Daniel Lemire's blog

, 6 min read

Fast unary decoding

9 thoughts on “Fast unary decoding”

  1. JS says:

    See also __builtin_ctzll, _mm_tzcnt_64 and friends.

  2. KWillets says:

    This looks like some fun bit-twiddling.

    For the table-based method, would it work if for each byte you just store the lsb position and the byte without the lsb?

    Then you just look up the lsb position, replace the looked-up operand with its lsb-less version, and iterate until 0.

  3. @KWillets

    Part of my motivation for posting this here is to encourage others to try their own designs. There are many other strategies.

    I think that your approach would use less memory, but I think it would be slower.

  4. @JS

    I think that the instruction you want is popcnt with the corresponding _mm_popcnt_u64 intrinsic. I believe that other instructions are likely to give you slower code.

    Update: This conjecture was false.

  5. Anonymous says:

    @Daniel,

    actually, you may be wrong. I tried the suggested function and it was always faster. On my laptop the difference is small, but it is more dramatic on fastpfor for some reason.

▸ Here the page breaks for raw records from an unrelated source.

* Y2ScInN4 [Pmmm, orthorhombic]: PBE lattice constant a 3.390 Å, lattice constant b 4.755 Å, lattice constant c 6.759 Å, density 6.000 g/cm³, mean distance to the nearest neighbour 2.356 Å, mean distance from Y to its 6 nearest neighbours 2.389 Å
* Y3C2I [P-3m1]: PBE lattice constant a 3.734 Å, lattice constant c 10.44 Å, density 5.504 g/cm³, mean distance to the nearest neighbour 2.613 Å, shortest distance between two atoms 2.419 Å
* TaNbO5 [Pmn21, orthorhombic]: PBE lattice constant a 3.860 Å, lattice constant b 3.948 Å, lattice constant c 13.06 Å, density 5.903 g/cm³, mean distance to the nearest neighbour 1.887 Å, shortest distance between two atoms 1.794 Å
* ZnSiN2 [R3m, rhombohedral]: PBE+D3(BJ) lattice constant a 3.060 Å, lattice constant c 15.56 Å
* YScAl4N6 [Cm]: PBE lattice constant a 5.736 Å, lattice constant b 10.02 Å, lattice constant c 5.096 Å, β of the conventional cell 90.09 °
* NiSi2 [Fm-3m]: PBEsol lattice constant a 5.389 Å, density 4.876 g/cm³, mean distance to the nearest neighbour 2.333 Å, mean distance from Ni to its 8 nearest neighbours 2.333 Å [experiment: a = 5.395 Å (fluorite), density = 4.83 g/cm³]
* MgCu4Sn [F-43m]: PBEsol lattice constant a 6.971 Å [experiment: a = 7.044 Å (cubic, ordered Cu2Mg (C15) type, X-ray diffraction)]
* TiMoS2Se2 [P-6m2, hexagonal]: PBE+D3(BJ) lattice constant a 3.294 Å, lattice constant c 12.05 Å
* CsCl-type RuAl: PBE lattice constant a 3.004 Å [experiment: a = 2.992 Å (quoted from Fleischer et al.)]
* Ge4Si [I-4m2, tetragonal], Mn_Si center, 1 in 6: r²SCAN lattice constant a 3.998 Å, lattice constant c 28.01 Å, mean distance from the doped site to its 4 nearest neighbours 2.469 Å, change in volume per atom 0.759 %
* rutile-type RuO2: r²SCAN lattice constant a 4.480 Å, lattice constant c 3.107 Å [experiment: a = 4.491, c = 3.106 Å (tetragonal)]
* SrLaCuO4 [I4mm, tetragonal]: PBEsol lattice constant a 3.828 Å, lattice constant c 12.32 Å
* Ag6InSn [P4/mmm, tetragonal], under +3% of biaxial strain in the (001) plane: LDA lattice constant a 5.960 Å, lattice constant c 3.950 Å
* RuNiAl2 [Fm-3m, cubic], Ga_Al center, 1 in 16: PBEsol lattice constant a 5.842 Å, mean distance from the doped site to its 8 nearest neighbours 2.528 Å, change in volume per atom 0.116 %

    Try this implementation:

    int bitscanunary_ctzl(long *bitmap, int bitmapsize, int *out) {
    int pos = 0;
    int val = 0, newval = 0;
    for(int k = 0; k < bitmapsize; ++k) {
    unsigned long bitset = bitmap[k];
    while (bitset != 0) {
    long t = bitset & -bitset;
    int r = __builtin_ctzl(bitset);
    newval = k * 64 + r;
    out[pos++] = newval – val;
    val = newval;
    bitset ^= t;
    }
    }
    return pos;
    }

  6. @Anonymous

    Indeed, the approach __builtin_ctzl can be faster. I was wrong. I have updated my blog post.

  7. Bulat Ziganshin says:

    I think that any possible implementation would stall a lot due to instruction dependencies. by running multiple decoders in parallel (in the same OS thread) you can make it much faster. the same may apply to your turbopfor library

  8. Stan says:

    The graph seems strange – I expect that the lookup table approach will take a constant time regardless of the number of set bits in a byte.

    1. Decoding speed does depend on the density. Why would it not?

      This being said, the code is available. I invite you to review the code and run it for yourself if you’d like.